Despite concerns over safety, 62% of residents agree that more people riding bikes would make the city a better place to live and work.
Just less than three quarters (71%) of Inverness residents think space should be increased for people socialising, cycling and walking on their local high street.
Commenting, Sustrans Scotland Head of Partnerships Kirsty Rankin, said:
“The message from the Inverness Bike Life survey is absolutely clear: residents want to see more people choosing to travel by bike.
“The Highland Council can rest assured that they have the backing of the public to build on the work they have already started to enable people to choose healthy, clean and affordable journeys by getting on a bike.”
Highlands Councillor Trish Robertson (Chair of E&I Committee) said:
“The survey findings are very interesting and will help inform our future planning and decision-making where there are opportunities for the creation of cycling infrastructure in new developments across the Inverness area.

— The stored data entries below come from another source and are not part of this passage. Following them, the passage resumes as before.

{"formula": "ScCuSnS3", "sg": "P21/m, no. 11", "case": "fixed YCuSnS3 cell", "xc": "r²SCAN", "calculated minimum direct energy gap [eV]": 1.392}
{"formula": "Cs3KLi2P2", "sg": "Pm", "case": "+3.38% shear strain between [001] and [010]", "xc": "BEEF-vdW", "calculated band gap [eV]": 0.99}
{"formula": "CdGe2O5", "sg": "C2/c, no. 15", "xc": "r²SCAN", "static relative permittivity": 12.1}
{"formula": "W4Ti3", "sg": "R3m, no. 160", "xc": "r²SCAN+D3(BJ)-ATM+SOC", "V/N [Å³/atom]": 15.9}
{"formula": "Ru2CoAl4", "sg": "R-3m", "case": "+2% uniaxial strain along [11-20]", "xc": "SOGGA", "density of electronic states g(E) within roughly 0.2 eV on either side of the Fermi level [states/eV per atom]": 0.514, "strain-induced change in total energy [meV per atom]": 3.576, "uniaxial stress (+ tensile, − compressive) [GPa]": 4.216}
{"formula": "Mg3TlN", "sg": "Pm-3m, no. 221", "xc": "PBEsol", "density of electronic states g(E) within roughly 0.2 eV on either side of the Fermi level [states/eV per atom]": 0.291, "G_H [GPa]": 45.31, "polycrystalline Young's modulus (Hill) [GPa]": 112.9, "second-order elastic constant C11 [GPa]": 115.7, "second-order elastic constant C12 [GPa]": 53.48, "second-order elastic constant C44 [GPa]": 58.33}
{"formula": "Ru2PtGa4", "sg": "I4/mmm, no. 139", "xc": "HSE06", "second-order elastic constant C33 [GPa]": 287.8, "second-order elastic constant C44 [GPa]": 88.99, "ν_VRH": 0.302, "longitudinal sound velocity v_l (polycrystalline) [km s⁻¹]": 5.271, "transverse elastic wave velocity in the polycrystal [km s⁻¹]": 2.805, "Debye temperature derived from elastic moduli [K]": 377.1}
{"formula": "B2 CoFe", "sg": "Pm-3m, no. 221", "case": "-1% biaxial strain parallel to (111)", "xc": "mTASK", "magnetization M [μ_B/atom]": 2.47, "experiment": "unstrained CoFe (ordered CsCl type, Pm-3m): saturation moment per atom = 2.5 μB (298 K, atomically ordered, approximate value)"}
{"formula": "TiZr3Nb2N6", "sg": "P-6m2, no. 187", "xc": "HSE06", "calculated band gap [eV]": 0.00}
{"formula": "InGa5P6", "sg": "R3, no. 146", "xc": "HSE06", "lowest ω_opt(Γ) (< 0 if imaginary) [cm-1]": 74.70}
{"formula": "B27 titanium monosilicide", "xc": "SevenNet-l3i5 (machine-learned potential)", "lowest ω_opt(Γ) (< 0 if imaginary) [cm-1]": 156.8}
{"formula": "KNaTa2O6", "sg": "Fm-3m", "xc": "r²SCAN", "V/N [Å³/atom]": 12.5}
{"formula": "Na4BaSb2", "sg": "R-3m, no. 166", "case": "fixed Na4BaAs2 cell", "xc": "HSE06", "mean NN distance [Å]": 3.040, "avg. NN distance at the Sb site (10 neighbors) [Å]": 3.223}
{"formula": "Pb3Sn2S4Se", "sg": "R3m, no. 160", "case": "-0.8% biaxial strain parallel to (0001)", "xc": "PBEsol", "V/N [Å³/atom]": 25.1}
{"formula": "RbReCl6", "sg": "R-3, no. 148", "case": "fixed CsReCl6 cell", "xc": "r²SCAN", "density of electronic states g(E) within roughly 0.2 eV on either side of the Fermi level [states/eV per atom]": 0.555, "spin polarization P close to the Fermi level [%]": 100, "largest atomic spin magnetic moment [μB]": 1.415}
{"formula": "Pb2SnSSe2", "sg": "Imm2", "xc": "HSE06", "calculated band gap [eV]": 0.37}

"The interventions planned through the Inverness City Active Travel Network have the potential to encourage people to travel actively.
"Already we have seen significant numbers of pedestrians and cyclists using the new Active Travel bridge at Stoneyfield, proving that there is a demand for more infrastructure.
"Couple that with the active travel elements of the city region deal at the Longman junction and the new East Link, and Inverness is showing the ambition worthy of Scotland’s cycling city."